- Text for analysis -
When I last wrote about the first Sierra Trek, the morning of the event had arrived. I was a worried man. I found myself singing Woodie Guthrie’s fateful words as I drove up into the mountains:
“It takes a worried man to sing a worried song/I’m worried now, but I won’t be worried long/I went across the river and I laid down to sleep/When I woke up, I had shackles on my feet.”
Note: As I’ve mentioned before, the photos in this blog are from other Treks. I didn’t carry a camera on the first year.
I met my support crew at a small restaurant just outside of Squaw Valley at 7:00 AM. Steve had recruited two friends to help out. One was Steve Locke, whose family owned large sections of Delta farm land and had a town named after them. The other was Bob with no last name, strong quiet Bob who was an excellent man to have along in an emergency, who loaned us valuable equipment such as walkie-talkies and a jeep, and who, I learned years later when he was in prison, made his living flying pot out of South America. Steve Crowle was to be my assistant leader, Steve Locke was going to drive a back-up jeep, and Bob was to be there just in case— in case of what I wasn’t sure.
We drove the last three miles into Squaw Valley to meet our fate. The Trekkers were arriving in droves and milling around like lost sheep. There was fat Charlie, skinny Orvis, beautiful Lisa, and 57 other people ready to follow us across the mountains. I felt a little like Moses must have felt in leading folks off into the wilderness, except I didn’t have his guidance system. I also wondered how Moses might have fared feeding the Israelites Ham Cheddarton instead of manna. We might have a different religion today.
Steve called the Trekkers together and I gave my first ever Trek orientation. I started by pointing out the tram. The first part of their day was to be spent saving 2000 feet and two miles of climbing. Steve had finagled free rides for all of us. This put the participants in a good mood. I then made a serious mistake. I told the Trekkers they should have an easy day.
Rule number one of Trekking is never, never, never tell people they will have an easy day backpacking. Each day is grueling and people may just survive. Period.

- How to complete this task -
Answer these using the blog post about the first Sierra Trek:
1. At what time did the writer meet the support crew at the restaurant?
2. What was Steve Locke going to drive?
3. How many feet of climbing did the tram save the Trekkers?

- Information shown -
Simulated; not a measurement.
{"step": "Al(C2H5)2(Cp)* → Al(C2H5)(Cp)* + C2H5*", "abbreviations": {"Cp": "cyclopentadienyl, C5H5"}, "face": "Al₃Ti(110)", "about": "Part of a network of reactions for the thermal atomic layer deposition of Al3Ti on itself. The slab was cut from the crystal at rev-vdW-DF2's lattice (a = 3.833, c = 8.610 Å), and is 8.1 Å thick, with its lowest 57% of atoms held and Al outermost. In rev-vdW-DF2 it had the lowest surface energy of 23 endings of 9 low-index faces that aren't polar, each in its smallest cell, at chemical potentials midway between those of the film's equilibria with its two neighbouring solids. In rev-vdW-DF2's tests of this slab with Cl, CO and an adatom, a finer k-mesh than the energies' moved an energy of adsorption by up to 0.03 eV (1.9%), a wider cell (where the site was the same) by 0.007 eV (0.5%), and more held layers by 0.07 eV (4.5%), where the percentages are of those energies' mean size.", "method": "Plane-wave PAW DFT in our DFT code. rev-vdW-DF2 made the structures and vibrations, from starts that learned potentials proposed, and r²SCAN+rVV10, optB88-vdW and RPBE are single points on those structures. optB88-vdW is close kin to rev-vdW-DF2, so their agreement shows little, and RPBE has no dispersion, so it binds large fragments too weakly. A star marks what is adsorbed. Each fragment is alone in its cell on a clean face, where a film that grows is crowded and rough. Energies are electronic, with no zero-point energy unless they say so. The slab is Al88Ti24, with its lowest 64 atoms held, in a cell of 1.87 nm² by 27.5 Å, with a dipole correction. Its k-mesh is 2×2 shifted for structures and 2×2 shifted for energies, which are extrapolated from a Gaussian smearing of 0.2 eV. Each energy had a search for lower electronic states. rev-vdW-DF2's also tested for a magnet, and the other methods have spin only where it found one. Reactants and products are each at their lowest found, and apart, from runs that aren't among those timed here. Free molecules and solids were relaxed in rev-vdW-DF2 too, in cells and meshes of their own, and each method has one cutoff for them and the slab. Atoms count as bonded within 1.22 times the sum of their covalent radii plus 0.1 Å, and hollows of different stacking aren't told apart.", "search": "The learned potential PET-MAD began 18 scans and 40 guesses with the bonds half made, and refined the lowest, which it also tried at 24 other places. Another learned potential climbed from 32 copies of the lowest tops. A second search began from a low pose of Al(C2H5)2(Cp)* that DFT had relaxed, and DFT also tried pulling that apart. DFT tried 4 of the lowest paths, and a lower one may exist. Moves between sites and conformers are taken to be faster than the step. One calculator jumped between all these structures, which is the likely cause of any warning on its trajectory's energy.", "known_errors": ["Against 15 barriers of small molecules on Ru, Rh, Ir and NiAl, derived from measurements (three are those of functionals that match molecular beams, one of them RPBE), the mean absolute error was 0.41 eV (46% of the mean size) in rev-vdW-DF2, 0.50 (55%) in r²SCAN+rVV10, 0.35 (39%) in optB88-vdW and 0.16 (18%) in RPBE. On average rev-vdW-DF2 put the 7 from the gas 0.56 eV (77%) too low, the 5 splittings on the surface 0.29 eV (31%) too low and the 3 recombinations 0.28 eV (22%) too high. In rev-vdW-DF2, 29 differences between them of over 0.2 eV (0.87 on average) were 58% off, and 86% had the right sign. So rev-vdW-DF2 missed our pass mark (0.2 eV and 25%, with differences under 50% off and 85% right in sign). RPBE met it. Trends between faces are barely tested. No measured case had a halogen, a precursor or a large ligand, or was on Mo or a silicide.", "In all 26 whole reactions that were checked against tabulated enthalpies (of metal halides, carbonyls and RuO₄), all four methods put the way from the gaseous precursor to the film too far uphill, by a mean 1.6 to 1.9 eV a molecule (47% to 57% of the mean size). Their spread doesn't show this error, and how it's shared among the steps is unknown.", "A random 162 steps were searched again on PET-MAD alone, about three times as hard and from another seed. In rev-vdW-DF2 its top was over 0.1 eV lower (about 14% of a typical barrier) in 24, and that much higher in 11. Only 10 of the lower ones were converged saddles that lead to the products, and those were at most 0.5 eV lower.", "As a test of the program alone, VASP made r²SCAN+rVV10 single points on the same structures for 83 steps of smaller fragments without spin. Its barriers differed from our DFT code's by a mean 0.003 eV (0.5% of their mean size), and by at most 0.01."], "outcome": "The top is a saddle that was converged on DFT's forces, with a negative curvature along its mode. DFT relaxations from its two sides gave the structures before and after it. The saddle's mode hardly changes the reacting Al–C distance, so it's mainly another motion, such as a turn, a slide or an approach to the slab.", "top_above_the_reactants_eV": {"rev-vdW-DF2": 0.61, "r²SCAN+rVV10": 0.66, "optB88-vdW": 0.53, "RPBE": 0.38, "range": "0.28 eV, 51% of their mean size (0.13 eV without RPBE)"}, "top_above_the_free_molecule_eV": {"rev-vdW-DF2": -0.5, "r²SCAN+rVV10": -0.47, "optB88-vdW": -0.59, "RPBE": 0.69, "range": "1.28 eV, 228% of their mean size (0.12 eV without RPBE)", "signs": "differ"}, "reaction_energy_eV": {"rev-vdW-DF2": -0.36, "r²SCAN+rVV10": -0.36, "optB88-vdW": -0.35, "RPBE": -0.47, "range": "0.12 eV, 31% of their mean size (0.01 eV without RPBE)", "signs": "agree"}, "rates": {"about": "By transition-state theory, at kT/h over the highest in free energy of the top and the two sides, with no tunnelling, diffusion or count of equivalent paths. Where two fragments meet, a constant is per site, and is to be multiplied by both coverages. The adsorbate's atoms vibrate harmonically on a rigid slab, with imaginary modes and those under 50 cm⁻¹ raised to that, which understates the entropy of what is loosely bound.", "°C": [200, 300, 400], "forward": {"rev-vdW-DF2_zero_point_change_to_the_top_eV": -0.02, "rev-vdW-DF2_prefactor_over_the_top_at_300_°C_per_s": "1.5e+13", "log10_rate_constant_per_s": {"rev-vdW-DF2": [6.8, 8.0, 8.8], "r²SCAN+rVV10": [6.3, 7.6, 8.4], "optB88-vdW": [7.7, 8.7, 9.4], "RPBE": [9.3, 10.0, 10.5], "range": [3.0, 2.4, 2.1], "range_without_RPBE": [1.4, 1.1, 1.0]}}, "backward": {"rev-vdW-DF2_zero_point_change_to_the_top_eV": 0.0, "rev-vdW-DF2_prefactor_over_the_top_at_300_°C_per_s": "6.1e+12", "log10_rate_constant_per_s": {"rev-vdW-DF2": [2.4, 4.2, 5.5], "r²SCAN+rVV10": [2.0, 3.9, 5.2], "optB88-vdW": [3.5, 5.1, 6.2], "RPBE": [3.7, 5.3, 6.4], "range": [1.7, 1.4, 1.2], "range_without_RPBE": [1.5, 1.2, 1.0]}}, "from_the_gas": {"about": "Of an ideal gas that is trapped at every collision, and then either leaves or takes this step, on 15 sites a nm².", "collisions_per_site_and_s_at_10_Pa": [6600.0, 6000.0, 5500.0], "log10_chance_per_collision": {"rev-vdW-DF2": [-0.6, -1.3, -1.8], "r²SCAN+rVV10": [-0.9, -1.6, -2.0], "optB88-vdW": [-0.1, -0.6, -1.2], "RPBE": [-13.1, -11.7, -10.7], "range": [13.0, 11.1, 9.5], "range_without_RPBE": [0.8, 1.0, 0.8]}}}, "in_rev-vdW-DF2": {"apart": {"Al(C2H5)2(Cp)*": "Al to 2 Al and 1 Ti; C to 1 Al (×2)", "Al(C2H5)(Cp)*": "Al to 2 Al and 1 Ti; C to 1 Al", "C2H5*": "C to 1 Al"}, "along_the_path": {"before": {"eV_against_the_top_on_the_structures_mesh": -0.23, "parting_Al1–C9_Å": 1.99, "bonded": "no bond to the slab"}, "top": {"eV_against_the_top_on_the_structures_mesh": 0.0, "parting_Al1–C9_Å": 2.06, "bonded": "Al to 1 Al"}, "after": {"eV_against_the_top_on_the_structures_mesh": -0.46, "parting_Al1–C9_Å": 3.42, "bonded": "Al to 4 Al and 1 Ti; C to 1 Al"}}, "at_the_top": {"bonds_to_the_slab_Å": {"Al1–Al(s)": [2.92]}, "own_bonds_Å": {"Al1–C2": 1.98, "C2–C5": 1.54, "Al1–C9": 2.06, "C9–C12": 1.54, "C16–C18": 1.42, "Al1–C20": 2.31, "C18–C20": 1.4, "Al1–C22": 2.11, "C20–C22": 1.46, "C16–C24": 1.39, "C22–C24": 1.44}, "bader_charge_e": -0.25, "bader_charges_e": {"Al1": 2.08, "C2": -0.67, "C5": 0.03, "C9": -0.77, "C12": 0.03, "C16": -0.04, "C18": -0.04, "C20": -0.24, "C22": -0.47, "C24": -0.09}, "work_function_eV": {"clean": 4.31, "with_it": 4.24}, "largest_move_of_a_slab_atom_Å": 0.09, "wavenumbers_cm-1": "62i 20 35 43 57 58 64 88 92 123 140 154 159 172 183 239 246 282 366 468 496 580 586 604 618 712 734 764 816 822 843 886 898 902 932 974 974 980 989 992 1052 1060 1111 1133 1161 1167 1207 1235 1315 1358 1358 1364 1382 1395 1411 1436 1438 1441 1453 1465 2851 2862 2900 2910 2917 2952 2964 2966 2977 3001 3051 3076 3115 3132 3149", "structure_Å": "Al1 0.00 0.00 2.59; C2 1.20 -1.54 2.96; H3 0.60 -2.29 3.51; H4 1.50 -2.03 2.02; C5 2.45 -1.16 3.78; H6 2.18 -0.71 4.75; H7 3.09 -0.44 3.24; H8 3.07 -2.04 3.99; C9 0.85 1.88 2.63; H10 1.57 2.21 1.85; H11 1.55 1.56 3.43; C12 0.02 3.08 3.11; H13 0.45 4.04 2.76; H14 -0.03 3.13 4.20; H15 -1.02 3.07 2.74; C16 -1.90 -1.89 4.46; H17 -1.98 -2.93 4.77; C18 -1.26 -0.85 5.18; H19 -0.75 -0.96 6.14; C20 -1.34 0.34 4.44; H21 -1.07 1.33 4.79; C22 -2.03 0.03 3.19; H23 -2.54 0.78 2.57; C24 -2.39 -1.36 3.27; H25 -2.97 -1.90 2.53; Al(s) 0.36 1.46 0.09"}}, "notes": ["Whatever has over nine atoms other than H is in a wider cell than the rest. Each energy is taken against its own cell's clean slab.", "In RPBE the reactant lies above the free molecule at this structure, so that method's rates here mean little.", "No barrier was sought between the gas and its adsorbed state."], "doubts": [], "run_times": ["a search for a fragment's poses with the learned potential PET-MAD (137 atoms): 1,310 s on 16 vCPUs (AMD EPYC).", "a search for a step's saddles with the learned potential PET-MAD, 2 runs (137 atoms): 2,566 to 2,629 s each on 16 vCPUs (AMD EPYC).", "rev-vdW-DF2 search for a saddle and its ends in our DFT code, with the learned potential PET-MAD choosing the steps, 4 runs (137 atoms): 843 to 4,593 s each on 16 vCPUs (AMD EPYC, Intel Xeon).", "rev-vdW-DF2 relaxation of a slab in our DFT code (112 atoms): 39 s on 16 vCPUs (AMD EPYC).", "rev-vdW-DF2 single point on a slab in our DFT code, with a search for lower electronic states, 3 runs (112 to 137 atoms): 21 to 333 s each on 16 vCPUs (AMD EPYC, Intel Xeon).", "r²SCAN+rVV10 single point on a slab in our DFT code, with a search for lower electronic states, 2 runs (112 to 137 atoms): 121 to 457 s each on 16 vCPUs (AMD EPYC, Intel Xeon).", "optB88-vdW single point on a slab in our DFT code, with a search for lower electronic states, 2 runs (112 to 137 atoms): 41 to 62 s each on 16 vCPUs (AMD EPYC, Intel Xeon).", "RPBE single point on a slab in our DFT code, with a search for lower electronic states, 2 runs (112 to 137 atoms): 27 to 31 s each on 16 vCPUs (AMD EPYC).", "searches for saddles and their ends with a learned potential, and not DFT (137 atoms): 35 s on one shared H100.", "rev-vdW-DF2 force constants of an adsorbate by finite differences in our DFT code, 5 runs (137 atoms): 602 to 1,987 s each on 16 vCPUs (AMD EPYC, Intel Xeon)."]}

- Exercise output -
1. 7:00 AM.
2. A back-up jeep.
3. 2000 feet.